Problem to work on: List the countries that, according to the text on the e-passport tender, the five companies that submitted tenders on Tuesday come from.

Excerpt to read:

This is unlike an open tender process in which all interested companies that believe they can do the job are allowed to submit their bids.

A selective tender is open to manipulation and corruption because its process is not open.

Only interested officials have the power to decide who to invite to tender.

It is understood that the Ministry of Home Affairs’ current process has already excluded a number of heavy-weight international companies with vast experience in the e-passport trade who would have ordinarily tendered if they had been given an opportunity to do so.

The end result, according to highly placed sources, is the potential prejudice to Basotho taxpayers, due to lack of competition in the tender process. 

This paper has evidence that five companies from Germany, Israel, France and Malaysia submitted their tenders for the e-passport system on Tuesday.

Two of the companies are from Germany.

Germany’s Giesecke & Devrient (G&D), which last year won a contract to make 600 000 e-passport booklets for Botswana, is already understood to be leading the race for the multimillion Maloti contract in Lesotho.

G&D’s biggest customer is Austria where it has supplied more than 8 million chip modules for e-passports.

It has also provided Haitians with 1.5 million passports.

Macedonia, Turkmenistan and Latvia are also G&D’s clients.

The company is however well known for printing currencies, a business in which it claims to have 150 years of experience.

It is the same company that provided banknotes for Zimbabwe at a time when that country’s inflation was so high that one needed more than Z$20 billion to buy a loaf of bread.

Source material:

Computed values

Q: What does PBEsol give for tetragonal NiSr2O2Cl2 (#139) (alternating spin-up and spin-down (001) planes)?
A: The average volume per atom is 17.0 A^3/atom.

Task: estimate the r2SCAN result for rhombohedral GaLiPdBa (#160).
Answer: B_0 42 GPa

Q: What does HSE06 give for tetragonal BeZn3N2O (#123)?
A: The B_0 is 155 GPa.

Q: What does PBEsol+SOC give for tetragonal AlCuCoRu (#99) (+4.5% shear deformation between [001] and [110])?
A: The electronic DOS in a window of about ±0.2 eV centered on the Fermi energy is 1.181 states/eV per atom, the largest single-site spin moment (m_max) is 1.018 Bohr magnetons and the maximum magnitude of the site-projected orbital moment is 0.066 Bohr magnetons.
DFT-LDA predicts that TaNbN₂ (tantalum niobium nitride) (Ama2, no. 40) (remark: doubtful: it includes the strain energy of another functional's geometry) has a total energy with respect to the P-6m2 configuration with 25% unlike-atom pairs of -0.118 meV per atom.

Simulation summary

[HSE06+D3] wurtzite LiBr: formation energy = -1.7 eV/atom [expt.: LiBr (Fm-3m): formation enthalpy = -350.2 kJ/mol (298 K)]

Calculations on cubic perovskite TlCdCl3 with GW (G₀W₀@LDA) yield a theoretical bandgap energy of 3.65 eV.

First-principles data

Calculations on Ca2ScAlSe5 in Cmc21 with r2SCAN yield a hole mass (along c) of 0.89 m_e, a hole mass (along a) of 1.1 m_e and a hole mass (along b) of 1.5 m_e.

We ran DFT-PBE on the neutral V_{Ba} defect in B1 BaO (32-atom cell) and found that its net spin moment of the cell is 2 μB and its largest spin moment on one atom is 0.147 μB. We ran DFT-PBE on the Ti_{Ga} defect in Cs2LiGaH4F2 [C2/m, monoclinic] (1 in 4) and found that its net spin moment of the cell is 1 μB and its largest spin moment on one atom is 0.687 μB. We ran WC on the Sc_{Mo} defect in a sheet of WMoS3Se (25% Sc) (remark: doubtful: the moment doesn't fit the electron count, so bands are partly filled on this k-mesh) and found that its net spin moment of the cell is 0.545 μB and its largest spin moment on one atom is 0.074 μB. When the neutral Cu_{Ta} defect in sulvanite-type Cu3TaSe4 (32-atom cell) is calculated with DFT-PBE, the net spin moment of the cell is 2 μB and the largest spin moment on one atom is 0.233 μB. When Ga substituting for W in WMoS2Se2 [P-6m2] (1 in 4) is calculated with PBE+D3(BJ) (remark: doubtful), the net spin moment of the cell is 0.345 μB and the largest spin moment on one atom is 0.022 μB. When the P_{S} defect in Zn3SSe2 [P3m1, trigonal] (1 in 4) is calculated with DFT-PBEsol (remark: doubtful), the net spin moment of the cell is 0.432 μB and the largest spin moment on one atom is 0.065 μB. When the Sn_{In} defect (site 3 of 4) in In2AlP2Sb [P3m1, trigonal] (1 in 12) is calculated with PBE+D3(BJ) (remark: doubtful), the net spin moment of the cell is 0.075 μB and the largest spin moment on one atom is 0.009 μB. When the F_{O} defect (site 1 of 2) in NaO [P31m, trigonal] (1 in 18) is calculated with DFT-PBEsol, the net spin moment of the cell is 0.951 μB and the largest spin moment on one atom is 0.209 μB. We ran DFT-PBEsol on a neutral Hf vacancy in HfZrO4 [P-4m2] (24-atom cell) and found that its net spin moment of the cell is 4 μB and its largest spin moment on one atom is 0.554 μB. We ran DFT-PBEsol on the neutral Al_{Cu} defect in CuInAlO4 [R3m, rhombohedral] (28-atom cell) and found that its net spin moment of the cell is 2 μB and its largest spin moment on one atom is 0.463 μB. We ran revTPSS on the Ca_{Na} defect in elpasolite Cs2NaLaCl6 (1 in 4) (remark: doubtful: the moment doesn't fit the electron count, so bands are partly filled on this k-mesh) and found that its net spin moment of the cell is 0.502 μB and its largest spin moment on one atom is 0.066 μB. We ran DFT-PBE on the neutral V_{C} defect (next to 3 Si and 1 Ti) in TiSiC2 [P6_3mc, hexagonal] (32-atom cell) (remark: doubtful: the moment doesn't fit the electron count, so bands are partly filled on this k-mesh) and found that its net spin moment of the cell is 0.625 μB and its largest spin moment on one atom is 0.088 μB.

Output below: Germany, Israel, France and Malaysia.